Omitted variable bias and discrimination

Omitted variable bias occurs when a regression model is fit leaving out an important causal variable.

Suppose, we want to model hourly wages $y$ as a function of years of education $x$. Suppose that some form of prejudice exists in the society, and the true wages depend on the race of a person $s$ (0 - white, 1 - black). That is, the true underlying mechanism for deciding wages is

$ y = b_0 + b_1x + b_2s + e$.

Now suppose, that a data scientist decides to omit variable $s$ considering that it is discriminatory for wages to depend on the race of a person (removes a sensitive variable from the equation), i.e. assuming that the true underlying model should be

$ y = b_0^\star + b_1^\star + e^\star.$

Following the standard OLS procedure for estimating regression parameters the data scientist gets

$ \hat{b}^\star_1 = \frac{\hat{\mathit{Cov}}(x,y)}{\hat{\mathit{Var}}(x)},$ $ \hat{b}_0^\star = \bar{y} - \hat{b}^\star_1\bar{x},$ where bar means the mean, and hat means estimated from data.

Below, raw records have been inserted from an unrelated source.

Approximate values from a learned model for possibly hypothetical materials (not first-principles results).

Formula & Symmetry & Method & Predicted energy gap [eV] \\
\hline
B$_{2}$OS$_{2}$ & No. 160 & ML-DFT-HSE06 & 4.3 \\
Eu$_{2}$VSiTe & No. 194 & ML-DFT-HSE06 & 0.0 \\
Sr$_{9}$Ru$_{4}$Pt$_{6}$O$_{31}$ & No. 42 & ML-DFT-HSE06 & 1.2 \\
Ta$_{4}$BaSb$_{11}$O$_{32}$ & No. 1 & ML-DFT-HSE06 & 1.2 \\
Cu$_{2}$Sb$_{3}$ & No. 12 & ML-DD-r2SCANH with spin-orbit coupling & 0.5 \\
MnBAsO & Pmc21 & ML-DFT-HSE06 & 0.1 \\
RbHCl$_{2}$ & No. 71 & ML-DFT-HSE06 & 6.7 \\
Be$_{2}$AgBTe$_{4}$ & I$\bar{4}$2m, No. 121 & ML-DD-r2SCANH with spin-orbit coupling & 2.0 \\
B3Ir2Pt5S5 & R-3m & ML-DFT-HSE06 & 0.0 \\
Rb2FI4Ba2 & I4/mmm & ML-DFT-HSE06 & 0.4 \\
MnGeON & No. 129 & ML-DFT-HSE06 & 0.0 \\
AlCrSe3 & P21/m & ML-DFT-HSE06 & 1.6 \\
La$_{4}$Ir$_{2}$Se & No. 166 & ML-DFT-HSE06 & 0.0 \\
Li3AlSiTe5 & Cc & ML-DFT-HSE06 & 2.3 \\
Li3Sc5CrBiS10 & R3 & ML-DFT-HSE06 & 0.9 \\
CsSiNH$_{4}$F$_{14}$ & No. 4 & ML-DFT-HSE06 & 6.9 \\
{"compound": "body-centered cubic molybdenum", "system": "single germanium impurity atom", "method": "ML-DFT (r2SCAN)", "heat of solution from its element [eV]": -0.04}
{"compound": "tellurium (Te)", "space_group": "R-3m", "system": "single cobalt impurity atom", "method": "ML-r²SCAN+rVV10", "heat of solution from its element [eV]": 0.20}
{"compound": "body-centered cubic niobium", "system": "single zirconium impurity atom", "method": "ML-DFT (r2SCAN)", "heat of solution from its element [eV]": 0.41}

VH4Ir4O6F shows an ML-estimated atomic volume Ω of around 9.8 Å³.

Crystal, Symmetry, Method, Shear modulus [GPa]
La2PdAgSb4, P-4m2, ML-r²SCAN+rVV10, 29.8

| formula | space group | system | theory | result |
|---|---|---|---|---|
| Al1 Cu1 Sn2 | No. 4 | (0 0 1) slab | ML-r²SCAN | r²SCAN adsorption energy of OH -0.72 eV |
| Al1 Fe2 N6 | No. 150 | (101̄0) slab | ML-r²SCAN | oxygen adsorption energy calculated with the r²SCAN functional 0.57 eV |
| Al3 Fe1 Mn1 Si5 | No. 22 | (1 0 0) slab | ML-r²SCAN | fluorine adsorption energy calculated with the r²SCAN functional -1.77 eV |
| Ti3TcZn2 | P4/mmm | (001) surface | an ML model of the study of adsorption in HSE06+D4 (starting from r2SCAN's structures) | energy of adsorption of hydrogen from D4-corrected HSE06 -0.96 eV |
| BeCHF₂ | No. 164 | (0001) slab | an ML model of the study of adsorption in HSE06+D4 (starting from r2SCAN+rVV10's structures) | E_ads of CO (HSE06+D4) -0.10 eV |
| chalcopyrite CdSiP₂ | - | (1 1 0) slab | ML-RPBE | DFT-RPBE adsorption energy E_ads of C 3.51 eV |
| Lu1 O4 Ta1 | No. 15 | (1 0 0) slab | ML-r²SCAN | fluorine adsorption energy calculated with the r²SCAN functional 1.14 eV |
| Cu1 Ni6 V1 | No. 187 | (0001) slab | ML-BEEF-vdW, on RPBE's structures | energy of adsorption Ead of nitrogen at the BEEF-vdW level -0.36 eV |
| PRu5Sn4 | P4/mmm | (110) surface | ML-r²SCAN | sulfur adsorption energy calculated with the r²SCAN functional -1.74 eV |
| As1 Hf1 P1 Sc1 | No. 129 | (1 0 3) slab | ML-RPBE | DFT-RPBE adsorption energy E_ads of O -0.63 eV |
| YTi2Rh2 | I4/mmm | (001) surface | an ML model of the study of adsorption in HSE06 (starting from r2SCAN's structures) | HSE06 adsorption energy of NH₃ -0.95 eV |
| K2Pd2Sn | R-3m | (0001) surface | ML-RPBE | ΔE_OH* (RPBE) -0.89 eV |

Properties predicted by machine learning (not calculations):

Formula  Theory  Remark  Estimated band gap energy by the Tauc method [eV]
amorphous 52.7Y2O3-47.3GeO2 (mol%)  ML-r2SCAN with HSE06's shift  a learned potential made the glass; this method failed a lab check  5.08
amorphous 93.3HfO2-2.6Sc2O3-4.1SiO2 (mol%)  ML-r2SCAN with HSE06's shift  a learned potential made the glass; this method failed a lab check  5.51
amorphous 51B2O3-26Lu2O3-14Al2O3-9Ta2O5 (mol%)  ML-r2SCAN with HSE06's shift  a learned potential made the glass; this method failed a lab check  5.48
amorphous Si59Al32B9 oxide  ML-r2SCAN with HSE06's shift  a learned potential made the glass; this method failed a lab check  6.71
amorphous 69.9SiO2-22.6CaO-7.5Y2O3 (mol%)  ML-r2SCAN with HSE06's shift  a learned potential made the glass; this method failed a lab check  6.59
amorphous 48TeO2-30SiO2-22PbO (mol%)  ML-r2SCAN with HSE06's shift  a learned potential made the glass; this method failed a lab check  3.79
amorphous Sb33As5Se62  ML-r2SCAN with HSE06's shift  a learned potential made the glass; this method failed a lab check  1.37
amorphous 72WO3-28SrO (mol%)  ML-r2SCAN with HSE06's shift  a learned potential made the glass; this method failed a lab check  4.42
amorphous 68.4BaO-17.6HfO2-10.4MgO-3.6Ta2O5 (mol%)  ML-r2SCAN with HSE06's shift  a learned potential made the glass; this method failed a lab check  4.50
amorphous 62SiO2-38ZrO2 (mol%)  ML-r2SCAN with HSE06's shift  a learned potential made the glass; this method failed a lab check  5.75
amorphous Zr0.55Si0.37La0.08O1.68N0.187  ML-r2SCAN with HSE06's shift  a learned potential made the glass; this method failed a lab check  4.48
amorphous Ta48La37Hf10Si5 oxide  ML-r2SCAN with HSE06's shift  a learned potential made the glass; this method failed a lab check  5.05
amorphous 54.5SiO2-14.5Al2O3-24.2TiO2-6.7B2O3 (mol%)  ML-r2SCAN with HSE06's shift  a learned potential made the glass; this method failed a lab check  4.57
amorphous 65.3HfO2-15.8GeO2-13.7TiO2-5.3Al2O3 (mol%)  ML-r2SCAN with HSE06's shift  a learned potential made the glass; this method failed a lab check  4.41
amorphous Ga21Ge23S48Se8  ML-r2SCAN with HSE06's shift  a learned potential made the glass; this method failed a lab check  1.65
amorphous Ge18Se71Te11  ML-r2SCAN with HSE06's shift  a learned potential made the glass; this method failed a lab check  1.44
# Neural-network predictions for real and hypothetical materials

With ML-r2SCAN+rVV10 with HSE06 band edges, we obtain for MnTiO3(01-12) deposited on Ba2ZrS4(001) a valence offset (film less substrate) of -0.16 eV.
With ML-r2SCAN+rVV10 with HSE06 band edges, we obtain for BaAu2O4(100) deposited on hexagonal MoTe2(0001) a valence offset (film less substrate) of -1.46 eV.
With ML-r2SCAN+rVV10 with HSE06 band edges, we obtain for KBr(100) deposited on Ge4As2Te7(0001) a valence offset (film less substrate) of -2.23 eV.
Calculations on BiScO3(010) deposited on Cs2S(001) with ML-r2SCAN+rVV10 with HSE06 band edges yield a valence offset (film less substrate) of -1.64 eV.
With ML-r2SCAN+rVV10 with HSE06 band edges, we obtain for KNdS2(0001) deposited on NdAlO3(01-12), fit 3 (remark: 4f levels left out) a valence offset (film less substrate) of 1.15 eV.
Calculations on ZnTe(110) deposited on ZrS3(001) with ML-r2SCAN+rVV10 with HSE06 band edges yield a valence offset (film less substrate) of 1.26 eV.
With ML-r2SCAN+rVV10 with HSE06 band edges, we obtain for CaO(100) deposited on ThS2(100) a valence offset (film less substrate) of 0.92 eV.
Calculations on In4Sn3O12(01-1) deposited on Sr2NBr(10-14), fit 2 with ML-r2SCAN+rVV10 with HSE06 band edges yield a valence offset (film less substrate) of -2.39 eV.
Calculations on R-3m Ba3Nb2O8(0001) on Pmn21 Cu2ZnSiS4(010) with ML-r2SCAN+rVV10 with HSE06 band edges yield a valence offset (film less substrate) of -0.67 eV.
With ML-r2SCAN+rVV10 with HSE06 band edges, we obtain for LiOH(001) deposited on CaMg2N2(0001) a valence offset (film less substrate) of -3.82 eV.
With ML-r2SCAN+rVV10 with HSE06 band edges, we obtain for KCl(110) deposited on BaS3(101) a valence offset (film less substrate) of -2.56 eV.
Calculations on CuGaSe2(101) deposited on RuSe2(100) with ML-r2SCAN+rVV10 with HSE06 band edges yield a valence offset (film less substrate) of 0.47 eV.
Calculations on CaGeN2(110) deposited on SrS(100) with ML-r2SCAN+rVV10 with HSE06 band edges yield a valence offset (film less substrate) of 0.37 eV.
Calculations on Fd-3m C(100) on C2221 BaNb2O6(021) with ML-r2SCAN+rVV10 with HSE06 band edges yield a valence offset (film less substrate) of 2.30 eV.
Calculations on monoclinic BiVO4(11-1) deposited on YPO4(100) with ML-r2SCAN+rVV10 with HSE06 band edges yield a valence offset (film less substrate) of 1.13 eV.
With ML-r2SCAN+rVV10 with HSE06 band edges, we obtain for P63/mmc MoS2(0001) on P21 Te2O5(001) a valence offset (film less substrate) of 2.57 eV.
Calculations on V2O5(001) deposited on CuInSe2(101) with ML-r2SCAN+rVV10 with HSE06 band edges yield a valence offset (film less substrate) of -2.06 eV.
Calculations on CoF2(110) deposited on YNiBi(100) with ML-r2SCAN+rVV10 with HSE06 band edges yield a valence offset (film less substrate) of -3.09 eV.
With ML-r2SCAN+rVV10 with HSE06 band edges, we obtain for CaPtF6(01-12) deposited on cubic LaAlO3(110) a valence offset (film less substrate) of -1.71 eV.
Calculations on cubic BN(110) deposited on SrSi6N8(110) with ML-r2SCAN+rVV10 with HSE06 band edges yield a valence offset (film less substrate) of -0.52 eV.
Calculations on CaPdF6(01-12) deposited on hexagonal CdS(0001)A with ML-r2SCAN+rVV10 with HSE06 band edges yield a valence offset (film less substrate) of -3.12 eV.
Calculations on InS(010) deposited on RbTmO2(10-14), fit 3 with ML-r2SCAN+rVV10 with HSE06 band edges (remark: 4f levels left out) yield a valence offset (film less substrate) of 0.61 eV.
Calculations on AgLaOS(001) deposited on CdF2(111) with ML-r2SCAN+rVV10 with HSE06 band edges yield a valence offset (film less substrate) of 4.44 eV.
With ML-r2SCAN+rVV10 with HSE06 band edges, we obtain for cubic ZnS(111)A deposited on NiF2(101) a valence offset (film less substrate) of 1.94 eV.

The coefficient $\hat{b}^\star_1$ here describes how many euros a person gets for one extra year of education. Let’s look closer. Plugging in the true underlying model we get

$ \hat{b}^\star_1 = \frac{\hat{\mathit{Cov}}(x,b_0 + b_1x + b_2s + e)}{\hat{\mathit{Var}}(x)} =$

$= \frac{\hat{\mathit{Cov}}(x,b_0)}{\hat{\mathit{Var}}(x)} + \frac{b_1\hat{\mathit{Cov}}(x,x)}{\hat{\mathit{Var}}(x)} + \frac{b_2\hat{\mathit{Cov}}(x,s)}{\hat{\mathit{Var}}(x)} + \frac{\hat{\mathit{Cov}}(x,e)}{\hat{\mathit{Var}}(x)} = b_1 + \frac{b_2\hat{\mathit{Cov}}(x,s)}{\hat{\mathit{Var}}(x)}.$

If race is omitted, $\hat{b}^\star_1$ contains a bias, which does not go away even if we collect infinitely many observations for training the model. There would be no bias only in case the true $b_2 = 0$, that is, there was no discrimination in decision making, or $\mathit{Cov}(x,s) = 0$, that is, race is not related to education. But if, for instance, black people tend to have lower education, then the regression model would ‘punish’ low education even further by offering even lower wages for people with low education (who are mostly black).

So, removing the protected variable does not make regression models fair, on the contrary, such a strategy is likely to amplify discrimination.

A better strategy to sanitise regression models would be to learn a regression model on data including the protected variable, and then remove the component with the race altogether, or replace it by a constant that does not depend on the race.